It’s No Strings Attached versus Friends With Benefits in a rom-com showdown
The year after Natalie Portman and Mila Kunis played ballerina rivals in Darren Aronofsky’s 2010 psychological thriller Black Swan, they offered a pas de deux of a different kind: dueling romantic comedies about men and women who decide to have casual sex with no emotional commitment. Like Armageddon and Deep Impact or Volcano and Dante’s Peak, No Strings Attached and Friends With Benefits are examples of the weird phenomenon where two films with nearly identical premises are released the same year—although neither of those disaster movie pairings feature Justin Timblerlake in the film that doesn’t share the title of his boy band’s most successful album. And if adding the Black Swan and ’N Sync connections on top isn’t strange enough, there’s also the fact that the respective rom-coms feature former That ’70s Show co-stars and future real-life married couple Mila Kunis and Ashton Kutcher. I wonder if they still argue about whose movie was better.
Which actually isn’t much of a debate. Without question, Friends With Benefits is the superior of these two films. It’s funnier, more cohesive, more visually interesting, and features stronger chemistry between stars Kunis and Justin Timberlake. On the other hand, its baseline level of competence also makes it less interesting to analyze. If Friends With Benefits was clearly made by promising creators with a solid understanding of the romantic comedy genre, No Strings Attached feels like it was made by space aliens who learned about humanity by watching Garden State, catching half a Nancy Meyers movie, and stumbling across a photo of Ashton Kutcher.
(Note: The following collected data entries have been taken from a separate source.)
O 4.71 0.629 8.123
O 1.049 0.831 8.066
Si 9.333 6.546 8.222
O 5.75 8.758 8.427
O 5.366 3.629 8.54
O 4.401 6.579 8.538
Si 10.263 1.562 8.747
O 2.059 8.61 8.727
Si 6.03 10.327 8.664
O 0.195 3.09 9.088
O 2.837 3.448 9.1
Si 5.034 7.723 9.466
Si 4.316 3.577 9.769
O 9.648 6.484 9.817
Si 1.465 3.435 10
O 10.066 0.772 10.144
O 6.504 0.162 10.174
Si 2.299 8.656 10.305
O 6.219 7.161 10.386
O 3.897 8.377 10.443
O 1.203 4.896 10.614
O 4.461 4.91 10.696
O 4.469 2.343 10.842
Si 0.368 6.25 10.895
O 1.897 10.1 10.907
O 1.397 7.49 10.955
O 1.522 2.245 11.132
Si 0.818 0.766 11.241
Si 6.728 10.426 11.785
Si 6.438 7.5 11.957
In 8.61 3.542 12.159
O 7.976 7.25 12.232
O 6.006 9.04 12.193
O 8.265 10.396 12.235
Si 4.656 5.138 12.286
Si 4.868 2.26 12.417
O 10.214 6.077 12.368
O 6.054 1.187 12.559
O 0.198 0.556 12.702
O 5.56 6.387 12.736
O 5.332 3.76 12.852
O 3.201 5.467 12.925
Si 9.272 7.142 13.18
O 9.982 8.587 13.19
Si 9.482 10.136 13.315
O 3.718 1.831 13.519
O 9.425 3.098 14.118
O 3.167 7.861 14.396
O 8.879 6.557 14.62
W 2.942 6.069 14.698
O 6.799 8.262 14.736
O 9.072 10.493 14.803
O 1.216 5.999 14.938
O 3.7 4.473 15.303
W 3.798 1.56 15.395
O 1.429 9.835 15.711
O 4.148 10.358 15.71
O 6.24 5.727 15.79
W 9.364 3.11 15.892
W 7.383 7.115 15.861
O 5.172 2.367 16.15
O 7.859 2.187 16.312
O 0.63 3.824 16.327
Hf 2.848 8.733 16.275
O 2.449 1.992 16.385
O 3.687 6.671 16.437
O 8.77 4.71 16.451
In 10.115 10.179 16.53
In 0.034 5.985 16.731
O 10.3 1.746 16.921
O 9.066 7.561 16.927
Hf 4.718 4.939 17.051
O 1.334 7.626 17.281
O 6.718 7.867 17.407
Hf 6.518 1.833 17.808
O 6.266 3.893 17.959
O 3.036 4.291 18.065
Hf 1.245 2.821 18.159
O 7.444 0.082 18.279
O 3.265 9.182 18.348
O 0.279 4.804 18.492
O 10.02 9.547 18.528
O 1.528 0.732 18.674
O 4.913 0.932 18.762
Hf 8.32 8.124 18.849
O 5.06 5.911 18.895
In 4.75 7.937 19.241
Hf 1.417 8.2 19.182
O 8.03 6.129 19.32
O 10.28 2.28 19.558
Hf 3.214 0.588 19.823
O 6.957 2.214 19.751
O 2.798 2.541 19.783
Hf 6.706 4.535 19.805
O 2.781 6.918 19.82
O 10.215 7.345 19.811
O 6.608 8.539 19.813
Hf 3.181 4.879 20.006
Hf 10.289 0.42 20.087
Hf 6.59 0.119 20.181
Hf 9.967 5.379 20.202
O 1.459 9.735 20.657
O 4.719 9.807 20.728
O 8.521 9.915 20.662
O 4.937 4.213 20.759
O 8.464 4.187 20.785
O 1.338 4.59 20.773
O 3.159 0.43 22.362
O 6.659 0.43 22.364
O 10.159 0.423 22.365
O 3.159 5.681 22.366
O 6.658 5.682 22.369
O 10.163 5.673 22.369
O 10.161 3.147 22.559
O 3.16 3.155 22.562
O 6.663 3.156 22.557
O 3.16 8.403 22.564
O 6.659 8.404 22.562
O 10.159 8.397 22.55
Hf 4.911 4.272 22.847
Hf 1.408 9.517 22.843
Hf 4.909 9.52 22.849
Hf 8.41 9.519 22.844
Hf 1.41 4.268 22.852
Hf 8.413 4.27 22.851
Hf 3.159 1.682 23.948
Hf 6.66 1.686 23.946
Hf 10.16 6.934 23.948
Hf 10.159 1.679 23.95
Hf 3.159 6.932 23.953
Hf 6.659 6.935 23.953
O 1.408 0.387 24.315
O 4.907 0.392 24.318
O 8.408 0.389 24.317
O 1.412 5.639 24.323
O 4.908 5.641 24.321
O 8.41 5.641 24.322
O 1.407 2.829 24.38
O 4.912 2.832 24.372
O 8.41 2.831 24.377
O 1.404 8.082 24.374
O 4.91 8.083 24.381
O 8.413 8.084 24.373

Though it was released first, No Strings Attached actually had to give up the Friends With Benefits title to the latter film. Written under the working title Fuckbuddies, No Strings Attached resulted from the rather odd creative pairing of up-and-coming screenwriter Elizabeth Meriwether, who created her TV show New Girl on the back of its success, and iconic Ghostbusters helmer Ivan Reitman, muddling through his strange late-period career. (His previous directorial effort was 2006’s My Super Ex-Girlfriend.) Meriwether’s script is sparky, raunchy, and goofy. Reitman’s direction is flat, sluggish, and broadly sitcom-ish.
Portman stars as Emma, a driven doctor whose grueling work schedule leaves her little time to date. So when she runs into old summer camp friend/newly single aspiring screenwriter Adam (Kutcher), she enlists him to be her commitment-free sex buddy. Though the film milks some solid comedy from their height difference, Portman and Kutcher never quite develop believable chemistry together. In fact, Portman is just generally an odd fit for a raunchy screwball heroine who at one point drunkenly yells, “You look like a pumpkin, bitch!” at a spray-tanned woman.
In contrast, Friends With Benefits is the result of creators and actors working at the peak of their particular skillsets. Coming off the success of Easy A, writer/director Will Gluck casts Kunis as the brassy New York headhunter who lures Timberlake’s L.A.-based graphic designer to a job at GQ. Kunis’ Jamie is an “emotionally damaged” cool girl with a secret romantic side. Timberlake’s Dylan is an “emotionally unavailable” charmer with a penchant for breaking into song. As in No Stings Attached, the duo decides to strike up a platonic sexual arrangement. But Friends With Benefits has even more fun with that premise in an extended sequence depicting the business-like formality Jamie and Dylan adopt in bed. Freed from the pressure to woo one another, they can just be honest about what they like and don’t like, which results in a dynamic that’s both funny and refreshing.
Both films blatantly attempt to update the When Harry Met Sally formula with some R-rated Apatovian edginess. Whereas Harry and Sally explored emotional intimacy without sex, No Strings Attached and Friends With Benefits explore sex without emotional intimacy, before ultimately ending up at the same fairy tale happy ending as that Nora Ephron classic. Dressing up standard rom-com storytelling with anti-rom-com window dressing paid off. Both projects grossed close to $150 million worldwide, with No Strings Attached taking a bigger chunk of that domestically. Friends With Benefits earned better reviews, however, and it’s had more cultural staying power since its release.
In addition to its better central pairing and more proudly raunchy nature, Friends With Benefits also uses its solid supporting cast better. Patricia Clarkson, Richard Jenkins, and Jenna Elfman play loving family members. Emma Stone and Andy Samberg cameo as uncaring exes. Jason Segel and Rashida Jones star in the fake rom-com that Jamie loves. Woody Harrelson originates the “What if a gay man were, like, a bro?” archetype character that has now somehow become Pete Davidson’s stock-in-trade. And Shaun White plays a heightened version of himself locked in a one-sided rivalry with Dylan. If the White and Harrelson gags drag a bit (watching Harrelson repeatedly say the word “cock” isn’t quite as funny as this film thinks it is), the supporting cast still helps build a cohesive world around the main characters. Gluck even finds surprising poignancy in a subplot about Dylan dealing with his dad’s Alzheimer’s.